PASSAGE TO READ -
Blank nodes scope in CONSTRUCT queries from Miguel on 2011-10-11 (public-sparql-dev@w3.org from October to December 2011)

From: Miguel <miguel.ceriani@gmail.com>
Date: Tue, 11 Oct 2011 13:03:23 +0200
To: public-sparql-dev@w3.org
Message-ID: <CALWU=RtmKXP0GD4O6f6Dk0bX75bXNm61h6NoMtOgjsxyr6e3Fw@mail.gmail.com>

Hello,
I have been thinking on a possible extension of SPARQL CONSTRUCT queries.
Both in SPARQL Recommendation and in the 1.1 Working Draft the scope
of blank nodes in CONSTRUCT queries is defined as follows:

"A template can create an RDF graph containing blank nodes. The blank
node labels are scoped to the template for each solution. If the same
label occurs twice in a template, then there will be one blank node
created for each query solution, but there will be different blank
nodes for triples generated by different query solutions."

I modified the example in the specification to show why I propose to
increase the flexibility of the CONSTRUCT form

CONSTRUCT { ?x vcard:N _:v .
            _:v vcard:givenName ?gname .
            _:v vcard:familyName ?fname .
            _:v vcard:email ?email }
WHERE
 {
    { ?x foaf:firstname ?gname } UNION  { ?x foaf:givenname   ?gname } .
    { ?x foaf:surname   ?fname } UNION  { ?x foaf:family_name ?fname } .
    ?x foaf:mbox ?email .
 }

But if some person has more than one email address the query gives
duplicated vcards for them.

This is a general problem, there is often need to group results in
similar ways. In SQL or SPARQL SELECT this can be done using an ORDER
BY to group together related tuples and "breaking" in the host system
by a key value change.

A similar and more general result could be reached in CONSTRUCT
queries if we allow to explicitly declare the scope of each blank node
in the template.

As a syntax example I add a (optional) SCOPE clause to the CONSTRUCT queries:

CONSTRUCT
  {
    ?x vcard:N _:v .
    _:v vcard:givenName ?gname .
    _:v vcard:familyName ?fname .
    _:v vcard:email ?email
  }
SCOPE
  {
    _:v (?x)
  }
WHERE
 {
    { ?x foaf:firstname ?gname } UNION  { ?x foaf:givenname   ?gname } .
    { ?x foaf:surname   ?fname } UNION  { ?x foaf:family_name ?fname } .
    ?x foaf:mbox ?email .
 }

meaning that for _:v a different blank node is created for each
different ?x binding (and not for each ?x-?gname-?fname-?email
binding).
This is a simple example there is a single blank node linked to a
single variable, but we could have several blank nodes, each one
linked to a different subset of variables.
For a blank node not in SCOPE, the default scoping is as in the
existing definition (it depends from all the variables)

Please let me know what you think of this proposal and excuse for my
poor English.

Thanks,
Miguel

Received on Tuesday, 11 October 2011 18:35:56 UTC

TASKS TO COMPLETE -
A – What is the name of the optional clause that the message on blank node scope adds to CONSTRUCT queries as a syntax example?
B – List every different term beginning with "foaf:" that appears in the queries of the message on blank node scope.

DATASET -
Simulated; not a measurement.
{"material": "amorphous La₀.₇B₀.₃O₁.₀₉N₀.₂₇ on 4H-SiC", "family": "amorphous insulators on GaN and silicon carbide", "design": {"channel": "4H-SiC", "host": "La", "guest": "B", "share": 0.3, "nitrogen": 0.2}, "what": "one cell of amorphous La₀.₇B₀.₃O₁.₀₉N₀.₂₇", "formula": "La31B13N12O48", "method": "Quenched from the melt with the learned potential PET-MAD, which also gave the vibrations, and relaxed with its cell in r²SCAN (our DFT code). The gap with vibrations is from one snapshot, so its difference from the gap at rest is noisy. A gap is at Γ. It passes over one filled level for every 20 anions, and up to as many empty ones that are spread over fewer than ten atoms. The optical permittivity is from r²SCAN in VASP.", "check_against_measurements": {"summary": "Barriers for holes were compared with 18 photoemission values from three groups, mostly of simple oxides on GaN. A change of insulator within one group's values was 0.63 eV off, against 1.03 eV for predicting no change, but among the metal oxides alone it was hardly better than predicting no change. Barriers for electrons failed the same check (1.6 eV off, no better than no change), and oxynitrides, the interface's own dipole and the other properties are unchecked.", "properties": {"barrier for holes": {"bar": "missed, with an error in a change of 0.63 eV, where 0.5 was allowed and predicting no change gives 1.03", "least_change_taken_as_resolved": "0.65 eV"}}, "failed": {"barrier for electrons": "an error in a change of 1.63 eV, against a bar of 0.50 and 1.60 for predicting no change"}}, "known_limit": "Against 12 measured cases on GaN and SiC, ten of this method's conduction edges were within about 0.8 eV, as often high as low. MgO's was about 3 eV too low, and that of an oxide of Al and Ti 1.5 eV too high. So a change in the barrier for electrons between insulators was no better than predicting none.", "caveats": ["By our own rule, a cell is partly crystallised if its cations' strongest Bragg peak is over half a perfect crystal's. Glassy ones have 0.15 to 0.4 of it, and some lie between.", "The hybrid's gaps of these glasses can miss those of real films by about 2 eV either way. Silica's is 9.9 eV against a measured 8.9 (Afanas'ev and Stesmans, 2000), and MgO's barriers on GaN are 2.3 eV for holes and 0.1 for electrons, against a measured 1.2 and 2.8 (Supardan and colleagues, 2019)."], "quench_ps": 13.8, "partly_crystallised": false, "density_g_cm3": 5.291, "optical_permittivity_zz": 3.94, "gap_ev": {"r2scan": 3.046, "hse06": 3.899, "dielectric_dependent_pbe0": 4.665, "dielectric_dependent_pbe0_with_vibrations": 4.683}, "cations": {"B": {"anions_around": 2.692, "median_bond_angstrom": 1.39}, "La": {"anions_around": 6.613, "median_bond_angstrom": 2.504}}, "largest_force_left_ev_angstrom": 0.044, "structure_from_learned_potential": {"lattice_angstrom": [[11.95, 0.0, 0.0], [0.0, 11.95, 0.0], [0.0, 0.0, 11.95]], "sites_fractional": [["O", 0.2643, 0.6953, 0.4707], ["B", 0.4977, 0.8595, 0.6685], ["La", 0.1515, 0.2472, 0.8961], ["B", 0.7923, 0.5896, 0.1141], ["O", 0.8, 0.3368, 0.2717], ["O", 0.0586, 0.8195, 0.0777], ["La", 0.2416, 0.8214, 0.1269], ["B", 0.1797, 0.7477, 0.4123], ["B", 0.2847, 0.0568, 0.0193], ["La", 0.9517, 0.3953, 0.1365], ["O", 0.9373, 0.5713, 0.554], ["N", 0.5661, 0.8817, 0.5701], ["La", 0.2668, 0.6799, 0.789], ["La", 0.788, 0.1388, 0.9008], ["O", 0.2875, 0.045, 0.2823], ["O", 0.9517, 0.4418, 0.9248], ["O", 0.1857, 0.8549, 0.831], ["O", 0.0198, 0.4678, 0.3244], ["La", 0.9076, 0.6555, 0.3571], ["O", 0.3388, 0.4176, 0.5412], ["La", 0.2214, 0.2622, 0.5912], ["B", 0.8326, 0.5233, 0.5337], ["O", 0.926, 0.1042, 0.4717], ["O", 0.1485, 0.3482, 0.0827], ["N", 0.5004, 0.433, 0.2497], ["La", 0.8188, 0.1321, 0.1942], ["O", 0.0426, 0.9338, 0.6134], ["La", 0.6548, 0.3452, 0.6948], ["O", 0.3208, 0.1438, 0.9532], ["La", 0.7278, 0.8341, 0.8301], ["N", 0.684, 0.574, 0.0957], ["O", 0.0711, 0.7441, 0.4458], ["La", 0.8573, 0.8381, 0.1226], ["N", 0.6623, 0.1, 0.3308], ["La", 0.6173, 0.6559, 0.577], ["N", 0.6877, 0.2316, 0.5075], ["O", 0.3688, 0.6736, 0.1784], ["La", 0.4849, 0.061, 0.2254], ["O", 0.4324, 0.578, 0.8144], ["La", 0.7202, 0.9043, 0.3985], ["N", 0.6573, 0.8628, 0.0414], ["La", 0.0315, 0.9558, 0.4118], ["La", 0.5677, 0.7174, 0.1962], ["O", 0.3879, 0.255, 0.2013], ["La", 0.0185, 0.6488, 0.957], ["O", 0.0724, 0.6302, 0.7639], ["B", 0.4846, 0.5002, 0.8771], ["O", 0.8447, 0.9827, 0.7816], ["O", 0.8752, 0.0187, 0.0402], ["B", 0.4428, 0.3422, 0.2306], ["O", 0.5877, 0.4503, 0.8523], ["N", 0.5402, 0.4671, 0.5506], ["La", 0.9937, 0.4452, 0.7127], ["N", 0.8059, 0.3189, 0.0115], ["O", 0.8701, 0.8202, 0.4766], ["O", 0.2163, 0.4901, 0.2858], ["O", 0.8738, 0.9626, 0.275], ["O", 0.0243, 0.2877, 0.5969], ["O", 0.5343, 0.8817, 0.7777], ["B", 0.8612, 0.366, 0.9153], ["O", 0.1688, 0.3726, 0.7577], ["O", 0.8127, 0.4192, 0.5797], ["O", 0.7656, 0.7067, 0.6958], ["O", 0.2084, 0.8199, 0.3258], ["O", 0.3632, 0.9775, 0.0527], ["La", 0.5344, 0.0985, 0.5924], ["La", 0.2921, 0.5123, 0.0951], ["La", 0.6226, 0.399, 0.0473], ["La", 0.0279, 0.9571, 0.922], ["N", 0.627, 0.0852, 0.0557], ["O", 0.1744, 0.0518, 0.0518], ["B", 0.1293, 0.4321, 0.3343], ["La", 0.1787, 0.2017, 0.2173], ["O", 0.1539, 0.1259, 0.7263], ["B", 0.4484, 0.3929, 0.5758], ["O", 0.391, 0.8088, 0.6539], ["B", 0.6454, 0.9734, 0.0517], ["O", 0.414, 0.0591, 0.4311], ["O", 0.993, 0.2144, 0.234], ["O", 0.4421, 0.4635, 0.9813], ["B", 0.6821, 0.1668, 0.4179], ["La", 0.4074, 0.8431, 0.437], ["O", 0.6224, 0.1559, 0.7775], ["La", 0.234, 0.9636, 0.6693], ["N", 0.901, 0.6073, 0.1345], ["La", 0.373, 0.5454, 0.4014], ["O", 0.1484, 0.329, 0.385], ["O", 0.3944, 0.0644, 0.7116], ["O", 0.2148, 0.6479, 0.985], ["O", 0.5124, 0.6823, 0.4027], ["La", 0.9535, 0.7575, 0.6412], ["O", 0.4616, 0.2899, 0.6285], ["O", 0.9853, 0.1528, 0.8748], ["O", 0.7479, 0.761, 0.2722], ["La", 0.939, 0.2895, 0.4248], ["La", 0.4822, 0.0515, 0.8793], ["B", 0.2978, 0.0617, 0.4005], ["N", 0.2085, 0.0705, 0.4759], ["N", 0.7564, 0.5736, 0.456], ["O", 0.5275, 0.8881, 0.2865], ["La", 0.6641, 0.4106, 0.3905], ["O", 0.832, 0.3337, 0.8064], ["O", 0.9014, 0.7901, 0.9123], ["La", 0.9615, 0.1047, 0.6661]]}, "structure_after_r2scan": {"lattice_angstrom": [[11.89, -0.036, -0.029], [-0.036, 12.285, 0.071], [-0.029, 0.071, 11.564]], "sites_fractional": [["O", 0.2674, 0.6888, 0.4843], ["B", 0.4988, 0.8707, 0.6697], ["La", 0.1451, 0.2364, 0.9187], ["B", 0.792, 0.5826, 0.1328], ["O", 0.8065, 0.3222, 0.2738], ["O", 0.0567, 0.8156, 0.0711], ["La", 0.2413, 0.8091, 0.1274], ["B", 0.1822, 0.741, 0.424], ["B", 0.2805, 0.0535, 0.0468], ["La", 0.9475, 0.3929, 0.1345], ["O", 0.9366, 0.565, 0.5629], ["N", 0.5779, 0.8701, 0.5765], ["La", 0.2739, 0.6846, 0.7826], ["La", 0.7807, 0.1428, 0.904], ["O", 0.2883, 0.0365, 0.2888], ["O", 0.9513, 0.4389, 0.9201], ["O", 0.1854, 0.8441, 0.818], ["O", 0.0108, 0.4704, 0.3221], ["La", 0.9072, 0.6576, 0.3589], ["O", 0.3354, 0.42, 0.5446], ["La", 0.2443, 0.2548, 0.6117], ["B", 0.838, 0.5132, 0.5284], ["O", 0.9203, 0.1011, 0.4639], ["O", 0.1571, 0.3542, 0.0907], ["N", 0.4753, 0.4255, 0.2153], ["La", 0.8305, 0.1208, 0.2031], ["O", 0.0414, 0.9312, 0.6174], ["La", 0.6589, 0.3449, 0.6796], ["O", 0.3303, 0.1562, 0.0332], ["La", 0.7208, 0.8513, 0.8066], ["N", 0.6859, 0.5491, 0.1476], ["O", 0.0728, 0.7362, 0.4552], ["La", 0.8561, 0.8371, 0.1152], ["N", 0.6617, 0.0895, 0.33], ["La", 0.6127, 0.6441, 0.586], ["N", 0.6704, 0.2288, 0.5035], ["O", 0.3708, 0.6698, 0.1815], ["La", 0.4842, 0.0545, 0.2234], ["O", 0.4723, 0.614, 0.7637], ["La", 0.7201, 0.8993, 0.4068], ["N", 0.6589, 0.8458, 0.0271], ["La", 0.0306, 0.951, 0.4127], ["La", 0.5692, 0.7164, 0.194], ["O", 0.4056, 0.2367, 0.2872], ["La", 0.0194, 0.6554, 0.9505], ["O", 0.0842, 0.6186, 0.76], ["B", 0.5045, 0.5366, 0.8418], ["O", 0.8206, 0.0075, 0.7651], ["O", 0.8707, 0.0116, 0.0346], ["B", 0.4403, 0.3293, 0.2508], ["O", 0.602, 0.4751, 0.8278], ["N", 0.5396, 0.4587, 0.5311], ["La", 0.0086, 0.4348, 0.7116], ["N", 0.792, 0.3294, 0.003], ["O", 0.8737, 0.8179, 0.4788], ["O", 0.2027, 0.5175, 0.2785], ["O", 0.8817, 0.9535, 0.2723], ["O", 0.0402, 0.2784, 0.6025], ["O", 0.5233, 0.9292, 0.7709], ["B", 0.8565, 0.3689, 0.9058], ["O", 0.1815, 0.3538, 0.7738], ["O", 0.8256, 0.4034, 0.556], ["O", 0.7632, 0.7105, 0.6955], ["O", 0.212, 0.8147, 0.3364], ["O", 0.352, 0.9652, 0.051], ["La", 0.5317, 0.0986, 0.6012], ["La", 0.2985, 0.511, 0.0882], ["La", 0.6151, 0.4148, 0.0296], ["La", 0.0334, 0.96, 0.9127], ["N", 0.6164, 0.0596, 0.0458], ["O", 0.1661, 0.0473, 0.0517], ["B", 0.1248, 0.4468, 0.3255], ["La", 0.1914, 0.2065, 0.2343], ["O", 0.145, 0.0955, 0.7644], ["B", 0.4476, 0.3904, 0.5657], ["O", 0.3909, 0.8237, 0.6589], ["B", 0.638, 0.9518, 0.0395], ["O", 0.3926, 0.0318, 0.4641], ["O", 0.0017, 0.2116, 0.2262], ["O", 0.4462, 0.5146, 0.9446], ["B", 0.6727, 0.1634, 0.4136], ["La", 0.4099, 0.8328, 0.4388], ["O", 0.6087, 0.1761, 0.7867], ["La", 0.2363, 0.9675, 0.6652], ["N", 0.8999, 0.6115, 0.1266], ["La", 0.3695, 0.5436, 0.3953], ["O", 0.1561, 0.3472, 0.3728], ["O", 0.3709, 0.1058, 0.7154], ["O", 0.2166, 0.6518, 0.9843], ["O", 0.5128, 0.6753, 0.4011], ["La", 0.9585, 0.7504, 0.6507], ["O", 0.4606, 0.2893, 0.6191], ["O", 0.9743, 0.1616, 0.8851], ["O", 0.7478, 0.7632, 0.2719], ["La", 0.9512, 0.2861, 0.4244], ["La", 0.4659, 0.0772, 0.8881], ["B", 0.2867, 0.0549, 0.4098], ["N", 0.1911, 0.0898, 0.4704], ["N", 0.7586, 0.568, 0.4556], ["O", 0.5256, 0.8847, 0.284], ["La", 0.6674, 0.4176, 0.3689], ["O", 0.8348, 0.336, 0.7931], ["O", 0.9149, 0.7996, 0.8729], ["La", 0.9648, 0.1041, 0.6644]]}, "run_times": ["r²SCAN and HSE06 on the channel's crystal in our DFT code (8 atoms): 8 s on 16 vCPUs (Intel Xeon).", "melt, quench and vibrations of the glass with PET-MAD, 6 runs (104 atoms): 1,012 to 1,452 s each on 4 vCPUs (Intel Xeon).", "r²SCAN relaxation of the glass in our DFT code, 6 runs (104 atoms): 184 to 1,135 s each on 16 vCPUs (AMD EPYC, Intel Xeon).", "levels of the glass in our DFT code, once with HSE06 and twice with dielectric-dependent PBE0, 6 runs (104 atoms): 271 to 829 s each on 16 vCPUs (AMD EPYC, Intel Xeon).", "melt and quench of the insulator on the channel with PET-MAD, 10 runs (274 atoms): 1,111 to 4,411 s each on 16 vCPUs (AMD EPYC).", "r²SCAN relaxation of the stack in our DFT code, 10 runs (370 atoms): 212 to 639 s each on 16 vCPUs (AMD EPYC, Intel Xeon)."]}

==

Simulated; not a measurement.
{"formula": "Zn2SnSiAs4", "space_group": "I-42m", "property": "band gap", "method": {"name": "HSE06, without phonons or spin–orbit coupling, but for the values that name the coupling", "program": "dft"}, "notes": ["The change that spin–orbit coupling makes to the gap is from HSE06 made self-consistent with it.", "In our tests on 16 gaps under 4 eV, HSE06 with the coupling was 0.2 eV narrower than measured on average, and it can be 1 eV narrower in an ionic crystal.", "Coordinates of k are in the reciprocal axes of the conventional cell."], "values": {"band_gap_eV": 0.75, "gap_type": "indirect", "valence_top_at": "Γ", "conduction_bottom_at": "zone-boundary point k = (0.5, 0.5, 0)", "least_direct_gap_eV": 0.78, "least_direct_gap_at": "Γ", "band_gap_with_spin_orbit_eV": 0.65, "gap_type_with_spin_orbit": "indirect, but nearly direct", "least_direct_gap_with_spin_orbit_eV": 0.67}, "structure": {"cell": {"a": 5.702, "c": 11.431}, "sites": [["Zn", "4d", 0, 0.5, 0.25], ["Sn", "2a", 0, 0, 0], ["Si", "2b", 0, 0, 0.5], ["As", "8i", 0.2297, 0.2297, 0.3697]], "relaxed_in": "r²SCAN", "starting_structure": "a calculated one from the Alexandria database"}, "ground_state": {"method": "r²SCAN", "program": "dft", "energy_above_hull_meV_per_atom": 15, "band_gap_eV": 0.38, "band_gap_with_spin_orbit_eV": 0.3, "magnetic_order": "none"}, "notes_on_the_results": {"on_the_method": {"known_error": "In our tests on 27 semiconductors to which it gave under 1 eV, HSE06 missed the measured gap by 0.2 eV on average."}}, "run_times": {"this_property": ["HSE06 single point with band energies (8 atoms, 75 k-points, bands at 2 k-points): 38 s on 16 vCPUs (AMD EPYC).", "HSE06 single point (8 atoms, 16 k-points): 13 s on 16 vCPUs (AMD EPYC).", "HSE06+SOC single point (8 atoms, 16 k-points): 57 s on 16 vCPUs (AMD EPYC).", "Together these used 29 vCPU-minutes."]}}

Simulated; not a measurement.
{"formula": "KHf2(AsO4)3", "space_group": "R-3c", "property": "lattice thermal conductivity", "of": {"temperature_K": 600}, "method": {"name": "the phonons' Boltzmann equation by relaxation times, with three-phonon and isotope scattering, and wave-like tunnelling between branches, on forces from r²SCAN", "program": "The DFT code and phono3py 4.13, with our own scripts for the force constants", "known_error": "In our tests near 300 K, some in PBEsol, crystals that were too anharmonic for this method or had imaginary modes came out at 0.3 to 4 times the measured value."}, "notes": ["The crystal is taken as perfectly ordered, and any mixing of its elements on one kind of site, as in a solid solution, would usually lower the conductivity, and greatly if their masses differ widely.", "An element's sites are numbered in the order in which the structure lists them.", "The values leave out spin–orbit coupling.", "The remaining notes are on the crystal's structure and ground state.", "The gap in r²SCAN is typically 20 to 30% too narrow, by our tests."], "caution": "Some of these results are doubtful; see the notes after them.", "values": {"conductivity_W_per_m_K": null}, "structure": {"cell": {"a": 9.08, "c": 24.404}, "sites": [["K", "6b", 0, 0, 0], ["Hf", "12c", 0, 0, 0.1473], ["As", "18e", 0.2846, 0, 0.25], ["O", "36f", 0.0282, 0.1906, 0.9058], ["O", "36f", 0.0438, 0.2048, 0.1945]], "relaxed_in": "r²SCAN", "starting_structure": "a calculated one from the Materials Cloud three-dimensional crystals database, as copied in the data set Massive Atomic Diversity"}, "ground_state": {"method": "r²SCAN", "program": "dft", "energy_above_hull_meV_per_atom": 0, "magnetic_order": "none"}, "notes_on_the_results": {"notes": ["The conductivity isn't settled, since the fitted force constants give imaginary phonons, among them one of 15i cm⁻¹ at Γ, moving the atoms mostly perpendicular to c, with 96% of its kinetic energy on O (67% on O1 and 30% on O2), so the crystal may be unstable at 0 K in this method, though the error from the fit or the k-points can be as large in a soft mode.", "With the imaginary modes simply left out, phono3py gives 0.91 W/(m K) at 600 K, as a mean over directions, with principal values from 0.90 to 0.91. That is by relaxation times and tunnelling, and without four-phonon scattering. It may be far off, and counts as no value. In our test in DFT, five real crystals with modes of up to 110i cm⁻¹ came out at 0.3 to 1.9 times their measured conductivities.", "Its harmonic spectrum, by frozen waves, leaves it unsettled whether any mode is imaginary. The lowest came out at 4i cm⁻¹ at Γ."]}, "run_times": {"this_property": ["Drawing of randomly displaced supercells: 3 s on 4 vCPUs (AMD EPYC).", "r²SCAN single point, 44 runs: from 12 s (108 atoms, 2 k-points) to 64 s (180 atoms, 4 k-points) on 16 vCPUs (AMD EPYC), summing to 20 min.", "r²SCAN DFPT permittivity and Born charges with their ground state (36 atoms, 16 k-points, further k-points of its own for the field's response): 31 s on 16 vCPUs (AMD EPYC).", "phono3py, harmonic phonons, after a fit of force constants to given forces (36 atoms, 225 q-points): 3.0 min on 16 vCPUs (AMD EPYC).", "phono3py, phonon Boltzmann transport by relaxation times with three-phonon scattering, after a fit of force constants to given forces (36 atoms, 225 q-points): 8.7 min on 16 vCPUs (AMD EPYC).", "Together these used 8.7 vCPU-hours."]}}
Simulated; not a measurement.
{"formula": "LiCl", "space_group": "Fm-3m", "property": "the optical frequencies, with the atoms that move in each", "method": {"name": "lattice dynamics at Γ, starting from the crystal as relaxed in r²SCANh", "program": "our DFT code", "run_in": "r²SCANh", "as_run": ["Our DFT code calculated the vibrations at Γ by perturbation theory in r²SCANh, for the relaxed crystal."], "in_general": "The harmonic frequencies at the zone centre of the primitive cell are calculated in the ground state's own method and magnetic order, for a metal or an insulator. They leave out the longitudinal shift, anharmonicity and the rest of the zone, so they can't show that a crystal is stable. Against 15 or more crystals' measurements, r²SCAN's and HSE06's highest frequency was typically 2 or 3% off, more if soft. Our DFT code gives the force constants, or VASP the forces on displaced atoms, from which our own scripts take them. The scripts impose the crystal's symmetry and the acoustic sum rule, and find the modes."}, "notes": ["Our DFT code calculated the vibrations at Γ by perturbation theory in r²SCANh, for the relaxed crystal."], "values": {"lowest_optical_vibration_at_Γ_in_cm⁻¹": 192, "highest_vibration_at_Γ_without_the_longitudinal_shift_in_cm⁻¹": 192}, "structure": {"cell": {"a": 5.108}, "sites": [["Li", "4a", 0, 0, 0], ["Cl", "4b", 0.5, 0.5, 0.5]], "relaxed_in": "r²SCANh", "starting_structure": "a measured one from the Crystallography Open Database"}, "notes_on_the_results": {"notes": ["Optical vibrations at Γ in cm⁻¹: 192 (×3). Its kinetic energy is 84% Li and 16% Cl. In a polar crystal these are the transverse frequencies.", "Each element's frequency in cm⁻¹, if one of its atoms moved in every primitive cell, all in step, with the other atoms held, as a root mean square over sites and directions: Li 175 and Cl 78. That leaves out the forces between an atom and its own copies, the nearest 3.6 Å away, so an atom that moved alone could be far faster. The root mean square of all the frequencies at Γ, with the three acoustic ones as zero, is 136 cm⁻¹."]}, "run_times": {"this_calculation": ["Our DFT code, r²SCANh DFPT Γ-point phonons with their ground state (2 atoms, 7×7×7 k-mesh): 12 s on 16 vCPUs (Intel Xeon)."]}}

SOLVED TASKS -
A – The clause is named SCOPE.

B – The terms are foaf:firstname, foaf:givenname, foaf:surname, foaf:family_name and foaf:mbox.